→ **Passage provided**
-- Opening Marker --

Merging multiple columns in a dataframe based on condition in R - r

I am very new to R, and I want to do the following:
I have a data frame that consists of ID, Col1, Col2, Col3 columns.
df <- read.table(header = TRUE, stringsAsFactors = FALSE, text="
ID Col1 Col2 Col3
1 0 'Less than once a month' 0
2 Never 0 0
3 0 0 'Once a month'
")
I want to merge those 3 columns into one, where if there is "Never" and 0 in the other columns the value is "Never", if there is "Once a month" and the rest are 0, then "Once a month" and so on. All columns are mutually exclusive meaning there cannot be "Never" and "Once a month" in the same raw.
//I tried to apply this loop:
for (val in df) {
if(df$Col1 == "Never" && df$Col2 == "0")
{
df$consolidated <- "Never"
} else (df$`Col1 == "0" && df$Col2 == "Less than once a month")
{
how_oft_purch_gr_pers$consolidated <- "Less than once a month"
}
}
I wanted to figure first for two columns only, but it didn't work, as all raws in the consolidated column are filled with "Less than once a month".
I want it to be like this:
ID Col1 Col2 Col3 Consolidated
1 0 Less than once a month 0 Less than once a month
2 Never 0 0 Never
3 0 0 Once a month Once a month
Any hint on what am I doing wrong?
Thank you in advance

You can think of using dplyr::coalesce after replacing 0 with NA. The coalesce() finds the first non-missing value (in a row in this case) and creates a new column. The solution can be as:
library(dplyr)
df %>% mutate_at(vars(starts_with("Col")), funs(na_if(.,"0"))) %>%
mutate(Consolidated = coalesce(Col1,Col2,Col3)) %>%
select(ID, Consolidated)
# OR in concise way once can simply write as
bind_cols(df[1], Consolidated = coalesce(!!!na_if(df[-1],"0")))
# ID Consolidated
# 1 1 Less than once a month
# 2 2 Never
# 3 3 Once a month
Data:
df <- read.table(text =
"ID Col1 Col2 Col3
1 0 'Less than once a month' 0
2 Never 0 0
3 0 0 'Once a month'",
stringsAsFactors = FALSE, header = TRUE)

-- Closing Marker --

→ **Apply what you read**
1. Check these statements against the thread on merging columns in R and, for each, answer yes or no depending on whether it agrees, quoting the deciding words: (a) The person asking has long experience with R. (b) The first attempt was meant to cover two columns only. (c) The coalesce() function finds the last non-missing value.
2. According to the thread on merging columns in R, what should 0 be replaced with before dplyr::coalesce is used? Please reply in a few words.

→ **Listed records**
-- Opening Marker --

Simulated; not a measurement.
{"formula": "Rb3GdP2S8", "space_group": "P2_1", "property": "orbital make-up of the electronic states", "method": {"name": "r²SCAN+rVV10, with Löwdin's projections of the states", "program": "our DFT code", "known_error": "In our tests on 61 crystals, our DFT code and VASP agreed within 0.05 eV on a centre and 1 point on a share nine times in ten, but another choice of orbitals often changes a share by 10 to 60% of itself, and typically moves a centre by 0.1 eV, or by 0.3 for an early metal's d and 0.7 for a metal's p."}, "notes": ["Our DFT code projects the states on free atoms' orbitals, made orthogonal by Löwdin's method, and our own script averages over energy, so counts and shares are approximate.", "A shell's centre is the mean energy of the middle 80% of its filled states, over all its element's atoms, and its marks are the means around their 10% and 90% points. Its count includes its share of the bonds, so a formally empty shell has one too.", "r²SCAN puts Gd's filled 4f states about 3 eV too high, and its empty ones too low.", "Energies are from the valence-band top, and states are counted down to −12 eV, or −17 for Rb 4p, Gd 5d, P 3p and S 3p. A shell may have gaps between its marks, so its centre is a mean and needn't be a level. Weight in a distant band can pull a mark far out, and the centre too.", "The shares of the highest filled and the lowest empty state are means over any states that are degenerate with them. Those within 0.3 eV can differ, since a flatter band nearby can outweigh that state.", "The rest of the states lies in shells that aren't named, such as most elements' outer s, or in no orbital, as between the atoms. Most metals' empty p shells aren't projected on, so their neighbours' counts and shares take in part of that weight.", "The d shell of Gd is wide enough to take in part of the neighbours' states, so its weight in the filled states can be too high.", "These states are calculated without spin–orbit coupling, which would split Gd 4f and Rb 4p.", "The remaining notes are on the crystal's structure and ground state.", "The gap in r²SCAN+rVV10 is typically 20 to 30% too narrow, by our tests.", "r²SCAN+rVV10 can choose the wrong magnetic order, or give one to a crystal that really has none."], "caution": "The crystal's structure or ground state is in some doubt; see the notes after the results.", "structure": {"cell": {"a": 9.548, "b": 6.747, "c": 11.397, "beta": 89.33}, "sites": [["Rb", "2a", 0.0985, -0.0019, 0.3459], ["Rb", "2a", 0.1323, 0.4952, 0.0888], ["Rb", "2a", 0.3453, 0.5, 0.5639], ["Gd", "2a", 0.3897, 0.979, 0.8503], ["P", "2a", 0.1337, 1.0014, 0.6836], ["P", "2a", 0.4069, 0.0185, 0.1589], ["S", "2a", 0.0556, 0.5062, 0.3915], ["S", "2a", 0.155, 0.7517, 0.7869], ["S", "2a", 0.1626, 0.2408, 0.7924], ["S", "2a", 0.2292, 0.9985, 0.0612], ["S", "2a", 0.3067, 0.9982, 0.5769], ["S", "2a", 0.3988, 0.259, 0.2674], ["S", "2a", 0.4323, 0.575, 0.9577], ["S", "2a", 0.4299, 0.7686, 0.2569]], "relaxed_in": "r²SCAN+rVV10", "starting_structure": "a guess, made by putting other elements into another crystal's structure, and relaxing or resizing it with learned potentials"}, "values": {"filled_shells": {"Rb 4p": {"electrons_per_atom": 6.0, "centre_eV": -10.23, "lower_mark_eV": -10.5, "upper_mark_eV": -9.9}, "Gd 5d": {"electrons_per_atom": 1.8, "centre_eV": null, "lower_mark_eV": null, "upper_mark_eV": -1.0}, "Gd 4f": {"electrons_per_atom": 7.1, "centre_eV": -4.57, "lower_mark_eV": -4.7, "upper_mark_eV": -4.5}, "P 3p": {"electrons_per_atom": 2.8, "centre_eV": null, "lower_mark_eV": null, "upper_mark_eV": -4.5}, "S 3p": {"electrons_per_atom": 4.7, "centre_eV": -2.24, "lower_mark_eV": -5.6, "upper_mark_eV": -0.6}}, "shares_within_0.3_eV_of_the_valence_band_top_percent": {"S 3p": 97, "the rest": 2}, "shares_within_0.3_eV_of_the_conduction_band_bottom_percent": {"Gd 4f": 87, "S 3p": 4, "Gd 5d": 2, "P 3p": 1, "the rest": 5}, "shares_of_the_highest_filled_state_percent": {"S 3p": 98, "the rest": 1}, "shares_of_the_lowest_empty_state_percent": {"Gd 4f": 44, "S 3p": 22, "Gd 5d": 8, "P 3p": 1, "the rest": 25}, "other_spins_edge_below_the_valence_band_top_eV": 0.03, "other_spins_edge_above_the_conduction_band_bottom_eV": 0.17, "top_and_bottom_have_opposite_spins": true}, "ground_state": {"method": "r²SCAN+rVV10", "program": "our DFT code", "energy_above_hull_meV_per_atom": 0, "magnetic_order": "ferromagnetic", "kind_of_order_is_decided_in_this_method": false}, "notes_on_the_results": {"notes": ["Part of Gd 5d lies far down, among the s bands, which pull its lower mark down to −12.5 eV, and can pull its centre too, which comes out at −3.65 eV, so neither is given as a value.", "Part of P 3p lies far down, among the s bands, which pull its lower mark down to −12.9 eV, and can pull its centre too, which comes out at −7.75 eV, so neither is given as a value.", "The highest energy at which Rb 4p holds most of the states is −9.91 eV, and the next band begins 1.35 eV above that.", "The remaining notes are on the crystal's structure and ground state.", "The magnetic order is undecided, since the lowest states are too close to rank with confidence.", "The gap depends on the order: in r²SCAN+rVV10 and on the same k-points, another state, with opposed spins and no net moment, has a gap that is 0.08 eV wider."]}, "run_times": {"this_property": ["Our DFT code, r²SCAN+rVV10 single point with density of states, 2 runs (28 atoms, 270-point k-mesh for the density of states, spin-polarised): 9.6 min (60 k-points) and 13 min (36 k-points) on 16 vCPUs (Intel Xeon)."]}}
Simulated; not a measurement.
{"formula": "BaSr3Pb2", "space_group": "Pmc2_1", "property": "orbital make-up of the electronic states", "method": {"name": "r²SCAN, with Löwdin's projections of the states", "program": "our DFT code", "known_error": "In our tests on 61 crystals, our DFT code and VASP agreed within 0.05 eV on a centre and 1 point on a share nine times in ten, but another choice of orbitals often changes a share by 10 to 60% of itself, and typically moves a centre by 0.1 eV, or by 0.3 for an early metal's d and 0.7 for a metal's p."}, "notes": ["Our DFT code projects the states on free atoms' orbitals, made orthogonal by Löwdin's method, and our own script averages over energy, so counts and shares are approximate.", "A shell's centre is the mean energy of the middle 80% of its filled states, over all its element's atoms, and its marks are the means around their 10% and 90% points. Its count includes its share of the bonds, so a formally empty shell has one too.", "Energies are from the valence-band top, and states are counted down to −17 eV. A shell may have gaps between its marks, so its centre is a mean and needn't be a level. Weight in a distant band can pull a mark far out, and the centre too.", "The shares of the highest filled and the lowest empty state are means over any states that are degenerate with them. Those within 0.3 eV can differ, since a flatter band nearby can outweigh that state.", "The rest of the states lies in shells that aren't named, such as most elements' outer s, or in no orbital, as between the atoms. Most metals' empty p shells aren't projected on, so their neighbours' counts and shares take in part of that weight.", "The empty d shells of Ba and Sr are projected on for the shares, and not for the counts.", "The d shells of Ba and Sr are wide enough to take in part of the neighbours' states, so their weight in the filled states can be too high.", "These states are calculated without spin–orbit coupling, which would split Ba 5p and Pb 6p, and could mix or swap the make-up of the band edges.", "The remaining notes are on the crystal's structure and ground state.", "The ground state's two gaps alone don't show whether spin–orbit coupling has inverted the bands.", "Without spin–orbit coupling, the gap in r²SCAN of a compound of Pb, Bi or Po can be far wider than the real one, as it is in PbTe and Bi₂Te₃.", "With spin–orbit coupling a gap in r²SCAN is usually too narrow, unless the bands are inverted, so it needn't be nearer the real one than the gap without."], "values": {"filled_shells": {"Ba 5p": {"electrons_per_atom": 6.0, "centre_eV": -14.11, "lower_mark_eV": -14.2, "upper_mark_eV": -14.0}, "Pb 6s": {"electrons_per_atom": 1.8, "centre_eV": -7.78, "lower_mark_eV": -8.0, "upper_mark_eV": -7.3}, "Pb 6p": {"electrons_per_atom": 4.4, "centre_eV": -0.89, "lower_mark_eV": -1.9, "upper_mark_eV": -0.3}}, "shares_within_0.3_eV_of_the_valence_band_top_percent": {"Pb 6p": 64, "Sr 4d": 23, "Ba 5d": 9, "the rest": 4}, "shares_within_0.3_eV_of_the_conduction_band_bottom_percent": {"Sr 4d": 44, "Ba 5d": 30, "Pb 6p": 7, "Pb 6s": 3, "the rest": 16}, "shares_of_the_highest_filled_state_percent": {"Pb 6p": 88, "Sr 4d": 6, "Ba 5d": 1, "the rest": 5}, "shares_of_the_lowest_empty_state_percent": {"Sr 4d": 36, "Ba 5d": 24, "Pb 6s": 10, "Pb 6p": 1, "the rest": 29}}, "structure": {"cell": {"a": 5.479, "b": 10.187, "c": 8.781}, "sites": [["Ba", "2a", 0, 0.0697, 0], ["Sr", "2a", 0, 0.3286, 0.3693], ["Sr", "2b", 0.5, 0.1781, 0.6703], ["Sr", "2b", 0.5, 0.4283, 0.0426], ["Pb", "2a", 0, 0.357, 0.7609], ["Pb", "2b", 0.5, 0.1474, 0.277]], "relaxed_in": "r²SCAN", "starting_structure": "a calculated one from the Alexandria database"}, "ground_state": {"method": "r²SCAN", "program": "our DFT code", "energy_above_hull_meV_per_atom": 3, "magnetic_order": "none"}, "notes_on_the_results": {"notes": ["The highest energy at which Ba 5p holds most of the states is −13.98 eV, and the next band begins 5.75 eV above that."]}, "run_times": {"this_property": ["Our DFT code, r²SCAN single point with density of states, 2 runs (12 atoms, 72 k-points, 420-point k-mesh for the density of states): 45 s to 1.9 min each on 16 vCPUs.", "Of these, the runs added for the analysis of the shells (methods run: r²SCAN) used 12 vCPU-minutes.", "Of these, the runs added for the analysis of the band edges (methods run: r²SCAN) used 30 vCPU-minutes.", "A calculation may also rest on runs that weren't added for it."]}}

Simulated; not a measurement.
{"formula": "La21Fe8C12Sb7", "space_group": "Fm-3m", "property": "relaxed structure and formation energy", "method": {"name": "r²SCAN", "program": "dft", "known_error": "On magnetic metals in our tests, it missed measured formation enthalpies by 0.08 eV per atom and volumes by 2% on average. Its competing phases and elements may have used any of our builds. Put on one zero, their energies agreed within 0.13 meV per atom in nine of ten, but about one magnetic run in fifty ended in another state."}, "notes": ["The values with spin–orbit coupling rest on a further run, with no atom moved and the spins started along c. All the others leave it out.", "The hull is built from a list of measured and predicted phases of these elements, in the same method. Most of those were relaxed by a learned potential and then loosely by DFT, which in a few left the potential's cell as it was.", "In our tests the cohesive energies of 22 transition metals missed by 0.4 eV per atom on average, and a compound carries its elements' errors in proportion.", "The states at the Fermi level are averaged over about 0.1 eV.", "A label such as La1 counts that element's sites, in the structure's order.", "Our list of phases has no other structure of this formula, so none was compared.", "r²SCAN puts the magnetic metals Cr, Fe and Co too low in energy beside many of their compounds, so one that has been made can seem unstable, most of all where that element is among its competing phases. In our tests, the formation energies of CoSb, Co₂P, Zr₂Co, HfCo₂, FeGe, FeSi and Cr₃Si lay about 0.1 to 0.2 eV per atom above measured ones, but those of Pt's alloys with Cr or Fe (CrPt₃, FePt, FePt₃ and Fe₃Pt) lay about as far below.", "r²SCAN can give a metal moments that are too large, or that the real one lacks, and can choose the wrong order."], "caution": "Some of these results are doubtful; see the notes after them.", "structure": {"cell": {"a": 16.534}, "sites": [["La", "4a", 0, 0, 0], ["La", "32f", 0.367, 0.367, 0.367], ["La", "48h", 0, 0.1722, 0.1722], ["Fe", "32f", 0.1953, 0.1953, 0.1953], ["C", "48g", 0.1096, 0.25, 0.25], ["Sb", "4b", 0.5, 0.5, 0.5], ["Sb", "24e", 0.2724, 0, 0]], "relaxed_in": "r²SCAN", "before_relaxation": {"source": "a measured one from the Crystallography Open Database", "space_group": "Fm-3m", "cell": {"a": 16.41}, "sites": [["La", "4a", 0, 0, 0], ["La", "32f", 0.3638, 0.3638, 0.3638], ["La", "48h", 0, 0.1692, 0.1692], ["Fe", "32f", 0.1947, 0.1947, 0.1947], ["C", "48g", 0.106, 0.25, 0.25], ["Sb", "4b", 0.5, 0.5, 0.5], ["Sb", "24e", 0.2909, 0, 0]]}}, "values": {"formation_energy_eV_per_atom": -0.579, "energy_above_hull_meV_per_atom": 30, "cohesive_energy_eV_per_atom": 5.35, "band_gap_eV": 0.0, "states_at_fermi_level_per_eV_per_atom": 0.44, "unenhanced_sommerfeld_coefficient_mJ_per_K2_per_mol_of_atoms": 1.04, "density_g_per_cm3": 6.41, "volume_Å3_per_atom": 23.54, "magnetic_order": "antiferromagnetic", "kind_of_order_is_decided_in_this_method": true, "net_moment_μB_per_formula_unit": 0.0, "formation_energy_with_spin_orbit_eV_per_atom": -0.582, "band_gap_with_spin_orbit_eV": 0.0, "states_at_fermi_level_with_spin_orbit_per_eV_per_atom": 0.44, "dimensions_of_bonding": 3, "is_polar": false, "nearest_neighbours_Å": {"Fe–C": 1.91, "La–C": 2.57, "La–Sb": 3.29, "La–La": 3.64, "Sb–Sb": 3.76}, "neighbours": {"La1": "12 La at 4.03 Å", "La2": "3 C at 2.76 Å, 3 Fe at 3.19 Å, 4 Sb (3 at 3.48 and 1 at 3.81 Å) and 6 La at 3.95 Å", "La3": "2 C at 2.57 Å (90° apart), 2 Fe at 3.27 Å, 2 Sb at 3.29 Å and 10 La (1 at 3.64, 4 at 3.95 and 5 at 4.03 Å)", "Fe": "3 C at 1.91 Å, 3 Fe at 2.56 Å and 6 La (3 at 3.19 and 3 at 3.27 Å)", "C": "2 Fe at 1.91 Å (84° apart) and 4 La (2 at 2.57 and 2 at 2.76 Å) [CFe₂La₄ octahedron, angles 84 to 96°]", "Sb1": "6 Sb at 3.76 Å and 8 La at 3.81 Å", "Sb2": "8 La (4 at 3.29 and 4 at 3.48 Å)"}, "lowest_mixture_of_other_formulas": [{"formula": "La7Fe4C9", "space_group": "C2/m", "share_of_atoms": 0.379, "formation_energy_eV_per_atom": -0.253, "structure_is_by_analogy": true}, {"formula": "La5CSb3", "space_group": "P6_3/mcm", "share_of_atoms": 0.298, "formation_energy_eV_per_atom": -1.123, "structure_is_from": "our own calculations"}, {"formula": "La3CSb", "space_group": "P6_3/mmc", "share_of_atoms": 0.232, "formation_energy_eV_per_atom": -0.767, "structure_is_from": "Alexandria"}, {"formula": "Fe", "share_of_atoms": 0.091}], "energy_above_that_mixture_meV_per_atom": 30}, "measured": ["Measured at an unlisted temperature: a = 16.410 Å (Benbow et al., Journal of the American Chemical Society, 2009; COD 4104277). The relaxed volume is 2.3% larger. In the measured cell, the relaxed fractional coordinates put the farthest atom 0.30 Å from its measured place. One Sb atom's 6 nearest Sb in the measured crystal lie at a mean of 3.43 Å, and in the relaxed one the same atoms lie at a mean of 3.76 Å. Either the calculation or the measurement may be at fault, since published coordinates are often much less sure than the cell.", "Measured: volume 23.02 Å³/atom (293 K, diffraction)."], "notes_on_the_results": {"notes": ["DFT reaches this structure both by itself and after a learned potential has taken the relaxation's first steps. No distortion of lower symmetry was looked for, except any that an order of spins or orbitals brings, so the crystal may be unstable against one.", "Through its 3 C, La2 shares edges with 3 Fe, and corners with 9 La (La–C–La 96 to 164°). Through its 2 C, La3 shares an edge with 1 La, and corners with 4 La (La–C–La 96°) and 4 Fe. Through its 3 C, Fe shares edges with 3 La, and corners with 6 La and 3 Fe (Fe–C–Fe 84°). That count leaves out Sb.", "The formation energy is relative to double hcp La, ferromagnetic bcc Fe, graphite and rhombohedral Sb.", "The relaxed crystal is itself among the listed phases, one from the Materials Project, and the Materials Project or the COD lists a sample in its space group.", "In its magnetic order, a distortion shifts atoms by up to 0.02 Å, which is averaged out in the structure that is given."]}, "run_times": {"relaxation_and_ground_state": ["The learned potential PET-OMat, first guess at the structure, which DFT may not use (48 atoms): 10 s on 4 vCPUs (Intel Xeon).", "r²SCAN single point, 2 runs (48 atoms, 2×2×2 k-mesh, spin-polarised): 44 to 60 s each on 4 vCPUs (AMD EPYC).", "r²SCAN single point, 76 runs: from 17 s (48 atoms, 4×4×4 k-mesh, light settings) to 6.4 min (48 atoms, 108 k-points, spin-polarised) on 16 vCPUs, summing to 2.7 h.", "r²SCAN relaxation, 15 runs: from 29 s (48 atoms, 16 k-points, spin-polarised, 5 steps) to 14 min (96 atoms, 36 k-points, spin-polarised, 6 steps) on 16 vCPUs (AMD EPYC), summing to 71 min.", "r²SCAN single point with band energies (96 atoms, 54 k-points, bands at 29 k-points, spin-polarised): 13 min on 16 vCPUs (AMD EPYC).", "r²SCAN single point with density of states (96 atoms, 8 k-points, 64-point k-mesh for the density of states, spin-polarised): 4.7 min on 16 vCPUs (AMD EPYC).", "r²SCAN+SOC single point with density of states (96 atoms, 8 k-points, 64-point k-mesh for the density of states): 18 min on 16 vCPUs (AMD EPYC).", "Together these used 71 vCPU-hours."]}}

-- Closing Marker --

→ **Results of the tasks**
1.
(a) No: "I am very new to R"
(b) Yes: "I wanted to figure first for two columns only"
(c) No: "The coalesce() finds the first non-missing value"

2. NA